Thread

  1. Re: Should CSV parsing be stricter about mid-field quotes?

    Kirk Wolak <wolakk@gmail.com> — 2023-05-17T22:18:05Z

    On Wed, May 17, 2023 at 5:47 PM Joel Jacobson <joel@compiler.org> wrote:
    
    > On Wed, May 17, 2023, at 19:42, Andrew Dunstan wrote:
    > > You can use CSV mode pretty reliably for TSV files. The trick is to use a
    > > quoting char that shouldn't appear, such as E'\x01' as well as setting
    > the
    > > delimiter to E'\t'. Yes, it's far from obvious.
    >
    > I've been using that trick myself many times in the past, but thanks to
    > this
    > deep-dive into this topic, it looks to me like TEXT would be a better
    > format
    > fit when dealing with unquoted TSV files, or?
    >
    > OTOH, one would then need to inspect the TSV file doesn't contain \. on an
    > empty
    > line...
    >
    > I was about to suggest we perhaps should consider adding a TSV format, that
    > is like TEXT excluding the PostgreSQL specific things like \. and \N,
    > but then I tested exporting TSV from Numbers on Mac and Google Sheets,
    > and I can see there are incompatible differences.

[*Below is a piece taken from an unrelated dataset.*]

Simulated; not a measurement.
{"formula": "La2Ir3PtSn4", "space_group": "P-4m2", "property": "Mössbauer parameters", "of": {"nucleus": "119Sn"}, "method": {"name": "r²SCAN", "program": "dft", "known_error": "In our tests its isomer shifts missed 27 measured ones by 0.12 mm/s on average, and its splittings were typically a quarter off, and too large for tin(II)."}, "notes": ["The parameters are for atoms at rest. Velocities are for the γ ray of 23.87 keV. The splitting has the sign of eQVzz, for the excited level's tabulated quadrupole moment Q of −132 mb (Stone, IAEA, INDC(NDS)-0833, 2021). A site's number counts its element's sites in the structure's order.", "The hyperfine field rests on the calculated magnetic order, leaves out its orbital and dipolar parts, and isn't given as a value. At Sb in Pd₂MnSb it was 15% too large (Phys. Rev. C 13, OSTI 7362589).", "The isomer shift is against CaSnO₃ or SnO₂, from the density at the nucleus by a straight line that is fitted to the measured shifts of 27 sites. How well it ranks similar crystals hasn't been tested.", "Spin–orbit coupling is left out, which can move the gradients at and beside Ir, Pt and Sn. In our tests it moved some heavy elements' by next to nothing, and Bi's in Bi₂Se₃ by over half.", "The gradients are those of the magnetic state, whose order, uneven filling of the orbitals or slight distortion can give a site a gradient or an asymmetry that the structure's symmetry forbids."], "caution": "The crystal's structure or ground state is in some doubt; see the notes after the results.", "values": {"sites": {"Sn1": {"isomer_shift_mm_per_s": 1.54, "quadrupole_splitting_mm_per_s": 0.65, "Vzz_1e21_V_per_m2": -7.79, "asymmetry": 0, "Vzz_axis": "along c", "contact_hyperfine_field_T": null}, "Sn2": {"isomer_shift_mm_per_s": 1.54, "quadrupole_splitting_mm_per_s": 0.66, "Vzz_1e21_V_per_m2": -7.9, "asymmetry": 0, "Vzz_axis": "along c", "contact_hyperfine_field_T": null}, "Sn3": {"isomer_shift_mm_per_s": 1.54, "quadrupole_splitting_mm_per_s": 0.72, "Vzz_1e21_V_per_m2": -7.93, "asymmetry": 0.78, "Vzz_axis": "along c (towards a neighbouring Ir)", "contact_hyperfine_field_T": null}}, "mean_isomer_shift_mm_per_s": 1.54}, "structure": {"cell": {"a": 4.509, "c": 10.89}, "sites": [["La", "2g", 0, 0.5, 0.254], ["Ir", "1a", 0, 0, 0], ["Ir", "2g", 0, 0.5, 0.6316], ["Pt", "1b", 0.5, 0.5, 0], ["Sn", "1c", 0.5, 0.5, 0.5], ["Sn", "1d", 0, 0, 0.5], ["Sn", "2g", 0, 0.5, 0.8687]], "relaxed_in": "r²SCAN", "starting_structure": "a calculated one from the Alexandria database"}, "ground_state": {"method": "r²SCAN", "program": "dft", "energy_above_hull_meV_per_atom": 30, "magnetic_order": "antiferromagnetic", "kind_of_order_is_decided_in_this_method": false}, "notes_on_the_results": {"notes": ["At Sn1 the calculation gives a contact hyperfine field of zero.", "At Sn2 the calculation gives a contact hyperfine field of zero.", "At Sn3 the calculation gives a contact hyperfine field of zero.", "By Löwdin's projections, Sn1's valence shell holds 1.32 s and 2.75 p electrons, of which the p orbital along the axis of Vzz holds 1.01 electrons, and the two across it 0.87 each on average; Sn2's valence shell holds 1.33 s and 2.74 p electrons, of which the p orbital along the axis of Vzz holds 1.00 electrons, and the two across it 0.87 each on average; Sn3's valence shell holds 1.37 s and 2.85 p electrons, of which the p orbital along the axis of Vzz holds 0.96 electrons, and the two across it 0.94 each on average. These counts move charge from anions to cations, so they compare only between sites with like neighbours, and to about 0.03 electron. In our tests an imbalance of under 0.2 electron followed the gradient poorly. In a few test crystals an s electron was worth about +3.6 mm/s of shift, and a p electron −0.4.", "The remaining notes are on the crystal's structure and ground state.", "The magnetic order is undecided, since the lowest states are too close to rank with confidence. DFT often gives a metal weak moments that the real one lacks, so this one's may not be real."]}, "run_times": {"this_property": ["r²SCAN single point with electric field gradients, 2 runs (20 atoms, spin-polarised): 66 s (243 k-points) and 1.8 min (392 k-points) on 16 vCPUs (AMD EPYC).", "r²SCAN single point (20 atoms, 256 k-points, spin-polarised): 83 s on 16 vCPUs (AMD EPYC).", "Together these used 69 vCPU-minutes."]}}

Numbers quote fields
    > that contain double-quote marks, while Google Sheets doesn't.
    > None of them (unsurpringly) uses midfield quoting though.
    >
    > Anyone using Excel that could try exporting the following example as
    > CSV/TSV?
    >
    > CREATE TABLE t (a text, b text, c text, d text);
    > INSERT INTO t (a, b, c, d)
    > VALUES ('unquoted','a "quoted" string', 'field, with a comma', E'field\t
    > with a tab');
    >
    >
    Here you go. Not horrible handling.  (I use DataGrip so I saved it from
    there directly as TSV,
    just for an extra datapoint).
    
    FWIW, if you copy/paste in windows, the data, the field with the tab gets
    split into another column in Excel.
    But saving it as a file, and opening it.
    Saving it as XLSX, and then having Excel save it as a TSV (versus opening a
    text file, and saving it back)
    
    Kirk...